Monday, July 21, 2008

The Joys of Adult Conversion

Embracing Catholic Christianity as a sentient adult has its blessings. Currently topping my list is the blessing of not having been raised Catholic and therefore unable to do anything liturgical by rote. For me, liturgy is not at all what the symbolic interactionists would call a "world-taken-for-granted." [Note to self: spend some time thinking about how to reconcile prior training in and affection for this phenomenological approach with B16's teachings about the perils of moral relativism.] Okay, back to the Earth plane.

I, for one, could not lip-sync the Mass, although I can recite most key congregational speaking parts in a heartfelt way. I'm not too proud to admit being at a near total loss when expected to proclaim anything other than A or B options for the mystery of faith. Anyone standing near by might wonder if I'm saying, "WhenweeatthisbreadandhumunahhumahJesusblahblahglory." Not to worry all you Cradle Catholics, I'm determined to learn C and D long before it's time for my own funeral Mass.

So can you imagine what happens when I'm asked to be an Altar Server?

Sometimes this happens when I show up to read for the noon Mass. And if you think it's a young priest who invites me to serve him as he serves us, you'd be wrong. I'm granted this privilege by a man who really is old enough to be my father.

I do not take this privilege for granted. I cannot do it by rote. I always think I've messed up something sacred and he always kindly tells me I've done "fine job." I always say, "thank you, Father" and mean it.
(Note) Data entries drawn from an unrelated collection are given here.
Relaxed surfaces of NZr2Pt2 (P-3m1)

Miller indices refer to the conventional cell with roughly a = 3.3 Å, c = 8.2 Å. A slab's termination, or an adsorbate's site, needn't be the most stable one. Unless it was free, the lattice is the bulk crystal's, which may come from another functional.

A (0001) slab (1 N, 2 Pt and 2 Zr atoms), relaxed in r2SCAN:
5
Lattice="3.3771 0 0 -1.6885 2.9246 0 0 0 21.3515" pbc="T T F"
Pt 0 1.95 7.573
Zr 1.689 0.975 9.359
N 0 0 10.676
Zr 0 1.95 11.992
Pt 1.689 0.975 13.778

A (0001) slab with F added as an adsorbate (1 F, 4 N, 8 Pt and 8 Zr atoms), relaxed in r2SCAN with the first 12 atoms held:
21
Lattice="6.7542 0 0 -3.3771 5.8493 0 0 0 21.3515" pbc="T T F"
Pt 0 1.95 6.323
Pt 3.377 1.95 6.323
Pt -1.689 4.874 6.323
Pt 1.689 4.874 6.323
Zr 1.689 0.975 8.109
Zr 5.066 0.975 8.109
Zr 0 3.9 8.109
Zr 3.377 3.9 8.109
N 0 0 9.426
N 3.377 0 9.426
N -1.689 2.925 9.426
N 1.689 2.925 9.426
Zr 0.025 1.935 10.807
Zr 3.352 1.935 10.807
Zr -1.689 4.903 10.807
Zr 1.689 4.874 10.764
Pt 5.066 0.966 12.538
Pt 0.008 3.904 12.538
Pt 3.369 3.904 12.538
Pt 1.689 0.975 12.581
F 1.689 0.975 14.554

A (0001) slab with F added as an adsorbate (1 F, 4 N, 8 Pt and 8 Zr atoms), relaxed in r2SCAN with the first 12 atoms held:
21
Lattice="6.7542 0 0 -3.3771 5.8493 0 0 0 21.3515" pbc="T T F"
Pt 0 1.95 6.323
Pt 3.377 1.95 6.323
Pt -1.689 4.874 6.323
Pt 1.689 4.874 6.323
Zr 1.689 0.975 8.109
Zr 5.066 0.975 8.109
Zr 0 3.9 8.109
Zr 3.377 3.9 8.109
N 0 0 9.426
N 3.377 0 9.426
N -1.689 2.925 9.426
N 1.689 2.925 9.426
Zr -1.698 4.869 10.639
Zr 3.391 1.951 10.692
Zr 1.696 4.886 10.692
Zr -0.014 1.942 10.858
Pt 4.907 0.883 12.509
Pt 3.429 3.929 12.474
Pt 2.02 0.671 12.693
Pt -0.097 4.338 12.693
F 0.68 2.342 13.003

A (0001) slab with F added as an adsorbate (1 F, 4 N, 8 Pt and 8 Zr atoms), relaxed in r2SCAN with the first 12 atoms held:
21
Lattice="6.7542 0 0 -3.3771 5.8493 0 0 0 21.3515" pbc="T T F"
Pt 0 1.95 6.323
Pt 3.377 1.95 6.323
Pt -1.689 4.874 6.323
Pt 1.689 4.874 6.323
Zr 1.689 0.975 8.109
Zr 5.066 0.975 8.109
Zr 0 3.9 8.109
Zr 3.377 3.9 8.109
N 0 0 9.426
N 3.377 0 9.426
N -1.689 2.925 9.426
N 1.689 2.925 9.426
Zr 3.377 1.969 10.719
Zr -1.705 4.865 10.717
Zr 1.705 4.864 10.719
Zr 0.001 1.95 11.068
Pt 3.378 3.9 12.506
Pt 1.869 0.87 12.561
Pt 4.887 0.872 12.561
Pt -0.001 4.108 12.561
F -0.012 5.843 14.211

A (0001) slab (4 N, 8 Pt and 8 Zr atoms), relaxed in r2SCAN with the first 12 atoms held:
20
Lattice="6.7542 0 0 -3.3771 5.8493 0 0 0 21.3515" pbc="T T F"
Pt 0 1.95 6.323
Pt 3.377 1.95 6.323
Pt -1.689 4.874 6.323
Pt 1.689 4.874 6.323
Zr 1.689 0.975 8.109
Zr 5.066 0.975 8.109
Zr 0 3.9 8.109
Zr 3.377 3.9 8.109
N 0 0 9.426
N 3.377 0 9.426
N -1.689 2.925 9.426
N 1.689 2.925 9.426
Zr -0.002 1.949 10.744
Zr 3.376 1.95 10.744
Zr -1.688 4.875 10.745
Zr 1.688 4.873 10.744
Pt 1.688 0.976 12.528
Pt 5.068 0.976 12.528
Pt 0.001 3.899 12.528
Pt 3.375 3.899 12.528

Relaxed structures: Zr4TiO5

In Zr4TiO5, every O atom was replaced by N, S or Se. Each began in the structure of Zr4TiO5, and the atoms and the lattice relaxed within its symmetry.

Zr4TiO5 (C2/m), relaxed in mBEEF (VASP):
{"group": "C2/m", "cell": {"a": 9.955, "b": 4.403, "c": 6.258, "beta": 107.03}, "sites": [["O", "2d", 0, 0.5, 0.5], ["O", "4i", 0.172, 0, 0.8512], ["O", "4i", 0.1755, 0, 0.328], ["Ti", "2a", 0, 0, 0], ["Zr", "4i", 0.1446, 0.5, 0.8298], ["Zr", "4i", 0.1592, 0.5, 0.3207]]}

Zr4TiN5 (C2/m), relaxed in r2SCAN (VASP):
{"group": "C2/m", "cell": {"a": 9.798, "b": 4.485, "c": 6.517, "beta": 107.49}, "sites": [["N", "2d", 0, 0.5, 0.5], ["N", "4i", 0.1674, 0, 0.8617], ["N", "4i", 0.1789, 0, 0.3228], ["Ti", "2a", 0, 0, 0], ["Zr", "4i", 0.1584, 0.5, 0.8259], ["Zr", "4i", 0.1701, 0.5, 0.3539]]}

Zr4TiN5 (C2/m), relaxed in PBEsol (Quantum ESPRESSO):
{"group": "C2/m", "cell": {"a": 9.693, "b": 4.467, "c": 6.442, "beta": 107.75}, "sites": [["N", "2d", 0, 0.5, 0.5], ["N", "4i", 0.1668, 0, 0.8577], ["N", "4i", 0.1754, 0, 0.3213], ["Ti", "2a", 0, 0, 0], ["Zr", "4i", 0.1586, 0.5, 0.8251], ["Zr", "4i", 0.1724, 0.5, 0.3523]]}

Zr4TiS5 (C2/m), relaxed in PBEsol (Quantum ESPRESSO):
{"group": "C2/m", "cell": {"a": 11.065, "b": 5.055, "c": 6.975, "beta": 108.53}, "sites": [["S", "2d", 0, 0.5, 0.5], ["S", "4i", 0.1477, 0, 0.8176], ["S", "4i", 0.1555, 0, 0.3321], ["Ti", "2a", 0, 0, 0], ["Zr", "4i", 0.1702, 0.5, 0.3282], ["Zr", "4i", 0.172, 0.5, 0.8376]]}

Zr4TiS5 (C2/m), relaxed in mBEEF (VASP):
{"group": "C2/m", "cell": {"a": 11.171, "b": 5.121, "c": 7.011, "beta": 108.15}, "sites": [["S", "2d", 0, 0.5, 0.5], ["S", "4i", 0.15, 0, 0.8215], ["S", "4i", 0.1629, 0, 0.3315], ["Ti", "2a", 0, 0, 0], ["Zr", "4i", 0.1654, 0.5, 0.8412], ["Zr", "4i", 0.1658, 0.5, 0.3182]]}

Zr4TiSe5 (C2/m), relaxed in PBEsol (Quantum ESPRESSO):
{"group": "C2/m", "cell": {"a": 11.365, "b": 5.238, "c": 7.298, "beta": 109.87}, "sites": [["Se", "2d", 0, 0.5, 0.5], ["Se", "4i", 0.1443, 0, 0.7975], ["Se", "4i", 0.1659, 0, 0.3483], ["Ti", "2a", 0, 0, 0], ["Zr", "4i", 0.1357, 0.5, 0.26], ["Zr", "4i", 0.1744, 0.5, 0.849]]}

Zr4TiSe5 (C2/m), relaxed in mBEEF (VASP):
{"group": "C2/m", "cell": {"a": 11.556, "b": 5.288, "c": 7.428, "beta": 108.98}, "sites": [["Se", "2d", 0, 0.5, 0.5], ["Se", "4i", 0.1534, 0, 0.81], ["Se", "4i", 0.1655, 0, 0.3353], ["Ti", "2a", 0, 0, 0], ["Zr", "4i", 0.1296, 0.5, 0.2511], ["Zr", "4i", 0.1659, 0.5, 0.8475]]}

Zr4TiN5 (C2/m), held on the lattice of Zr4TiO5, relaxed in r2SCAN (VASP):
{"group": "C2/m", "cell": {"a": 9.898, "b": 4.427, "c": 6.261, "beta": 107.01}, "sites": [["N", "2d", 0, 0.5, 0.5], ["N", "4i", 0.166, 0, 0.8564], ["N", "4i", 0.1778, 0, 0.323], ["Ti", "2a", 0, 0, 0], ["Zr", "4i", 0.1562, 0.5, 0.8261], ["Zr", "4i", 0.1699, 0.5, 0.3492]]}

Zr4TiN5 (C2/m), held on the lattice of Zr4TiO5, relaxed in PBEsol (Quantum ESPRESSO):
{"group": "C2/m", "cell": {"a": 9.718, "b": 4.418, "c": 6.156, "beta": 107.07}, "sites": [["N", "2d", 0, 0.5, 0.5], ["N", "4i", 0.165, 0, 0.852], ["N", "4i", 0.1736, 0, 0.3219], ["Ti", "2a", 0, 0, 0], ["Zr", "4i", 0.1562, 0.5, 0.8267], ["Zr", "4i", 0.1723, 0.5, 0.3478]]}

Zr4TiN5 (C2/m), held on the lattice of Zr4TiO5, relaxed in mBEEF (VASP):
{"group": "C2/m", "cell": {"a": 9.955, "b": 4.403, "c": 6.259, "beta": 107.05}, "sites": [["N", "2d", 0, 0.5, 0.5], ["N", "4i", 0.1656, 0, 0.8582], ["N", "4i", 0.1799, 0, 0.3244], ["Ti", "2a", 0, 0, 0], ["Zr", "4i", 0.1579, 0.5, 0.8267], ["Zr", "4i", 0.1672, 0.5, 0.3503]]}

Relaxed structures: WTiO4

In WTiO4, one Ti atom in 4 was replaced by Al or Sc. All runs used one cell of 24 atoms, in which the atoms and the lattice relaxed.

Al substituting for Ti in WTiO4 (Imm2), 1 in 4, relaxed in PBEsol:
{"group": "Fmm2", "cell": {"a": 7.724, "b": 12.103, "c": 17.804}, "sites": [["Al", "4a", 0, 0, 0.1896], ["O", "4a", 0, 0, 0.0862], ["O", "4a", 0, 0, 0.5854], ["O", "8b", 0.25, 0.25, 0.3294], ["O", "8c", 0, 0.1231, 0.2451], ["O", "8c", 0, 0.1251, 0.7536], ["O", "8c", 0, 0.2412, 0.4139], ["O", "8d", 0.2428, 0, 0.1683], ["O", "16e", 0.2481, 0.126, 0.0018], ["Ti", "4a", 0, 0, 0.6963], ["Ti", "8b", 0.25, 0.25, 0.4428], ["W", "8c", 0, 0.2424, 0.3054], ["W", "8d", 0.2496, 0, 0.0592]]}

Sc substituting for Ti in WTiO4 (Imm2), 1 in 4, relaxed in PBEsol:
24
Lattice="6.4798 -3.9843 0.0002 -6.4798 -3.9843 -0.0002 -0.0003 -3.9843 -7.8483" pbc="T T T"
W -1.642 -9.956 -6.9
O -1.635 -7.963 -6.89
O 4.845 -7.965 -6.89
W -1.625 -5.972 -6.895
O 0.06 -5.972 -6.097
O 3.153 -5.972 -6.102
O -0.083 -9.956 -5.964
O -3.181 -5.972 -5.956
Ti 1.608 -5.972 -5.128
Sc -4.876 -5.972 -4.941
O 1.61 -7.879 -4.662
O 1.61 -4.064 -4.662
O 1.606 -5.972 -3.137
W 1.603 -8.001 -2.756
O -4.874 -5.972 -2.761
W 1.603 -3.942 -2.756
O 0.02 -7.919 -1.869
O 0.02 -4.025 -1.869
O 3.184 -4.026 -1.862
O -3.296 -3.933 -1.862
O -1.647 -5.972 -0.984
Ti -1.637 -3.981 -0.975
Ti 4.843 -3.978 -0.975
O -1.626 -1.987 -0.976
Relaxed structures: SnSiO4

One point defect at a time was put into SnSiO4: O vacancy (3-fold site); Si vacancy; Sn-on-Si antisite. The perfect cell has 24 atoms. Its lattice was held, and the atoms relaxed.

A neutral Sn-on-Si antisite in SnSiO4 (P-421m), 24-atom cell, relaxed in PBEsol (VASP):
24
Lattice="4.4733 -4.4733 0 4.4733 4.4733 0 -4.4733 0 5.9409" pbc="T T T"
Sn 4.473 2.237 0.724
Sn 4.473 -2.237 0.885
O 3.06 -0.824 0.878
O 1.413 0.824 0.878
O 5.891 0.818 0.944
O 3.055 3.655 0.944
O 0.992 -1.245 2.198
Si 2.237 0 2.242
O 3.481 1.245 2.198
Si 6.71 0 2.274
O 3.563 -3.147 2.418
O 5.384 -1.326 2.418
O 1.398 -3.634 3.545
O -1.398 -0.839 3.545
Sn 0 -2.237 3.644
O 3.137 -0.9 3.556
O 1.336 0.9 3.556
Si 0 2.237 3.647
O -0.814 1.423 5
O 0.814 3.051 5
O 0.861 -1.375 5.23
Sn -2.237 0 5.171
Sn 2.237 0 5.167
O 3.612 1.375 5.23

Relaxed crystal structures

AuTe2Br (Cmcm), relaxed in r2SCAN+rVV10:
{"group": "Cmcm", "cell": {"a": 4.056, "b": 12.495, "c": 8.977}, "sites": [["Au", "4c", 0, 0.0827, 0.25], ["Te", "8f", 0, 0.395, 0.5541], ["Br", "4c", 0, 0.8323, 0.25]]}

CsAuBr3 (Pm-3m), relaxed in r2SCAN+rVV10:
{"group": "Pm-3m", "cell": {"a": 5.363}, "sites": [["Cs", "1b", 0.5, 0.5, 0.5], ["Au", "1a", 0, 0, 0], ["Br", "3d", 0.5, 0, 0]]}

Rb2Au3Te3 (P-62m), relaxed in r2SCAN+rVV10:
{"group": "P-62m", "cell": {"a": 7.946, "c": 5.367}, "sites": [["Rb", "2d", "1/3", "2/3", 0.5], ["Au", "3f", 0.3408, 0, 0], ["Te", "3f", 0.6735, 0, 0]]}

RbAuTe (P-6m2), relaxed in r2SCAN+rVV10:
{"group": "P-6m2", "cell": {"a": 4.705, "c": 5.149}, "sites": [["Rb", "1b", 0, 0, 0.5], ["Au", "1c", "1/3", "2/3", 0], ["Te", "1e", "2/3", "1/3", 0]]}

In2TeBr (R-3m), relaxed in r2SCAN+rVV10:
{"group": "R-3m", "cell": {"a": 4.486, "c": 21.763}, "sites": [["In", "6c", 0, 0, 0.2539], ["Te", "3a", 0, 0, 0], ["Br", "3b", 0, 0, 0.5]]}

Li2AuTe (Fm-3m), relaxed in PBEsol:
{"group": "Fm-3m", "cell": {"a": 6.559}, "sites": [["Li", "8c", 0.25, 0.25, 0.25], ["Au", "4b", 0.5, 0.5, 0.5], ["Te", "4a", 0, 0, 0]]}

SrTeBr (P4/nmm), relaxed in r2SCAN+rVV10:
{"group": "P4/nmm", "origin": 1, "cell": {"a": 4.614, "c": 8.936}, "sites": [["Te", "2a", 0, 0, 0], ["Sr", "2c", 0, 0.5, 0.2714], ["Br", "2c", 0, 0.5, 0.6224]]}

SrTe2Br (Cmcm), relaxed in r2SCAN+rVV10:
{"group": "Cmcm", "cell": {"a": 4.388, "b": 26.157, "c": 4.395}, "sites": [["Sr", "4c", 0, 0.1697, 0.25], ["Te", "4c", 0, 0.9291, 0.25], ["Te", "4c", 0, 0.571, 0.25], ["Br", "4c", 0, 0.2924, 0.25]]}

Cs2Te2Br (I4/mmm), relaxed in PBEsol:
{"group": "I4/mmm", "cell": {"a": 4.429, "c": 20.412}, "sites": [["Cs", "4e", 0, 0, 0.4022], ["Te", "4d", 0, 0.5, 0.25], ["Br", "2a", 0, 0, 0]]}

Rb2Te2Br (I4/mmm), relaxed in PBEsol:
{"group": "I4/mmm", "cell": {"a": 4.397, "c": 19.274}, "sites": [["Rb", "4e", 0, 0, 0.4024], ["Te", "4d", 0, 0.5, 0.25], ["Br", "2a", 0, 0, 0]]}

CaTe2Br (Cmcm), relaxed in r2SCAN+rVV10:
{"group": "Cmcm", "cell": {"a": 4.353, "b": 25.171, "c": 4.329}, "sites": [["Ca", "4c", 0, 0.1713, 0.25], ["Te", "4c", 0, 0.9262, 0.25], ["Te", "4c", 0, 0.574, 0.25], ["Br", "4c", 0, 0.291, 0.25]]}

BaTe2Br (Cmcm), relaxed in r2SCAN+rVV10:
{"group": "Cmcm", "cell": {"a": 4.472, "b": 27.294, "c": 4.438}, "sites": [["Ba", "4c", 0, 0.1678, 0.25], ["Te", "4c", 0, 0.9323, 0.25], ["Te", "4c", 0, 0.568, 0.25], ["Br", "4c", 0, 0.293, 0.25]]}

SrTe2Br (Cmcm), relaxed in r2SCAN:
{"group": "Cmcm", "cell": {"a": 4.407, "b": 26.732, "c": 4.424}, "sites": [["Sr", "4c", 0, 0.1704, 0.25], ["Te", "4c", 0, 0.9266, 0.25], ["Te", "4c", 0, 0.5734, 0.25], ["Br", "4c", 0, 0.2918, 0.25]]}

Li2AuTe2 (P-3m1), relaxed in r2SCAN+rVV10:
{"group": "P-3m1", "cell": {"a": 4.411, "c": 6.87}, "sites": [["Li", "2d", "1/3", "2/3", 0.6288], ["Au", "1a", 0, 0, 0], ["Te", "2d", "1/3", "2/3", 0.2239]]}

I also resist adding that I'd probably do an even finer job if I were wearing an alb and a huge pectoral cross and was eight years old.

1 comment:

  1. I am a long-distance witness to Meredith's spiritual journey from Judaism (really materialism with Knishes) to Catholicism and the stops in between at the Ashram and more American-made Christian Churches. It is delightful to see Our Lord use Meredith. She is living confirmation of the mystery that we will be truly one in Christ and with Christ yet remain vividly ourselves.